Juncker told the European Parliament he recognised Turkey had "security concerns" along the border. But he warned the military action would not lead to a "good result", saying a political solution was the only way to end the Syrian conflict.

"I call on Turkey as well as the other actors to act with restraint and to stop operations already, as we are speaking, under way," Juncker said.

"I have to say if the Turkish plan involves the creation of a so-called safe zone, don't expect the European Union to pay for any of it."

NATO member Turkey is technically a candidate country to join the European Union but accession talks are effectively frozen and ties between the Ankara and the bloc have limped along for years.

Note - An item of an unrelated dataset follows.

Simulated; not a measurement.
{"series": "Short-range repulsion between N and another atom", "what_changes": "the other atom's element", "about": "These values are gathered from the members' own records, and the series may have further members that aren't given here. A pair of members is compared in the methods that have both. The methods disagree on it if two put it in opposite orders, each by more than any stated margin, and it's otherwise too close to tell if one is within that margin. Signs are counted likewise. A percentage is null where the mean size is within the margin. Agreement between methods doesn't show that they're right.", "quantities": [{"quantity": "the closest approach at 10 eV, in Å", "methods_and_checks": [{"for": ["H", "He", "Li", "Be", "B", "C", "N", "O", "Ne", "Na", "Mg", "Al", "Si", "P", "S", "Cl", "Ar", "K", "Ca", "Sc", "Ti", "V", "Cr", "Mn", "Fe", "Co", "Ni", "Cu", "Zn", "Ga", "Ge", "As", "Se", "Br", "Kr", "Rb", "Sr", "Y", "Zr", "Nb", "Mo", "Ru", "Rh", "Pd", "Ag", "Cd", "In", "Sn", "Sb", "Te", "I", "Xe", "Cs", "Ba", "La", "Lu", "Hf", "Ta", "W", "Re", "Os", "Ir", "Pt", "Au", "Hg", "Tl", "Pb", "Bi"], "about": "All-electron calculations in PySCF, spin-unrestricted, with scalar relativity (spin-free X2C), Gaussian nuclei, density fitting and no spin–orbit coupling. The basis is Dyall's uncontracted all-electron triple-zeta one, to which we added even-tempered diffuse functions, and d and f functions in its gaps. It has no counterpoise correction. Of the functionals, r²SCAN is the main one, and only ωB97M-V has a term for dispersion. At each distance r²SCAN searched the spins and the numbers of filled σ, π, δ and φ orbitals, in the like double-zeta basis, with real orbitals and the symmetry C2v. It moved one electron at a time, tried the neighbouring distances' configurations and orbitals, and tried opposite spins on the two atoms. The other methods ranked up to twelve of its configurations within 2 eV of its lowest, in that basis. Its own lowest few and each of theirs were then run in the triple-zeta basis, where each method gives its lowest. They all start from r²SCAN's orbitals, so they can miss a state that it puts higher or lacks, as where Hartree–Fock would part the two spins further, or slide into another of the same symmetry. For each free atom, up to eight within 2 eV were run in every method. A d-block atom was also run from every high-spin filling of its s and d orbitals, and of their hybrids. Under about 100 eV, Hartree–Fock then made a like search of its own for the pair, and gives the lower of its two results. MP2 and CCSD(T) weren't run on that search's states. The turning point of a head-on collision with that energy in the centre-of-mass frame, by interpolating each method's energies. MP2 and CCSD(T) freeze the inner shells of heavy pairs. Hartree–Fock has no correlation, so it's also tallied apart. Pairs of noble gases missed our check against 26 curves of 14 pairs, which were fitted to the scattering of fast beams between 1954 and 1974, and mostly come from one review (Leonas, Sov. Phys. Usp. 15, 266 (1973)). At the middles of those curves, from 0.4 to 78 eV, r²SCAN's closest approach is off by a mean 5.4% (the mark was 5%, the signed mean is +3.7% and the worst 13%), CCSD(T)'s by 5.4% and the ZBL formula's by 9.7%. In its changes between pairs, of a mean 0.61 Å, r²SCAN is off by 21% (the mark was a third), with the right sign in 219 of the 222 over 0.1 Å. Other pairs are unchecked."}, {"for": ["Tc"], "about": "All-electron calculations in PySCF, spin-unrestricted, with scalar relativity (spin-free X2C), Gaussian nuclei, density fitting and no spin–orbit coupling. The basis is Dyall's uncontracted all-electron triple-zeta one, to which we added even-tempered diffuse functions, and d and f functions in its gaps. It has no counterpoise correction. Of the functionals, r²SCAN is the main one, and only ωB97M-V has a term for dispersion. At each distance r²SCAN searched the spins and the numbers of filled σ, π, δ and φ orbitals, in the like double-zeta basis, with real orbitals and the symmetry C2v. It moved one electron at a time, tried the neighbouring distances' configurations and orbitals, and tried opposite spins on the two atoms. The other methods ranked up to twelve of its configurations within 2 eV of its lowest, in that basis. Its own lowest few and each of theirs were then run in the triple-zeta basis, where each method gives its lowest. They all start from r²SCAN's orbitals, so they can miss a state that it puts higher or lacks, as where Hartree–Fock would part the two spins further, or slide into another of the same symmetry. For each free atom, up to eight within 2 eV were run in every method. A d-block atom was also run from every high-spin filling of its s and d orbitals, and of their hybrids. Under about 100 eV, Hartree–Fock then made a like search of its own for the pair, and gives the lower of its two results. MP2 and CCSD(T) weren't run on that search's states. Since r²SCAN doesn't keep Tc's d⁵s², every method, with MP2 and CCSD(T), was also run under about 15 eV from the free atoms' Hartree–Fock orbitals, with Tc in that state and any spins opposed, and gives its lowest result. The turning point of a head-on collision with that energy in the centre-of-mass frame, by interpolating each method's energies. MP2 and CCSD(T) freeze the inner shells of heavy pairs. Hartree–Fock has no correlation, so it's also tallied apart. Pairs of noble gases missed our check against 26 curves of 14 pairs, which were fitted to the scattering of fast beams between 1954 and 1974, and mostly come from one review (Leonas, Sov. Phys. Usp. 15, 266 (1973)). At the middles of those curves, from 0.4 to 78 eV, r²SCAN's closest approach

Ankara agreed a six-billion-euro ($6.6-billion) deal with Brussels to stem the influx of migrants to the EU in 2016, but relations soured after Erdogan unleashed a major crackdown in the wake of a failed coup to overthrow him in the same year.

Meanwhile Russia, Syrian President Bashar al-Assad's strongest foreign ally, urged dialogue between Damascus and Syria's Kurds on solving issues in northeast Syria including border security.

"We will do our best to support the start of such substantive talks," Foreign Minister Sergei Lavrov told reporters during a visit to Kazakhstan.

Another Assad ally, Iran, urged Turkey to show restraint and avoid military action in northern Syria, although it said Turkey was "rightfully worried" about its southern border.

On Monday, Erdogan said US troops started to pull back after a call he had with Trump, adding that talks between Turkish and US officials on the matter would go on.

Trump's decision to pull back troops has rattled allies, including France and Britain, two of Washington's main partners in the US-led coalition fighting Islamic State.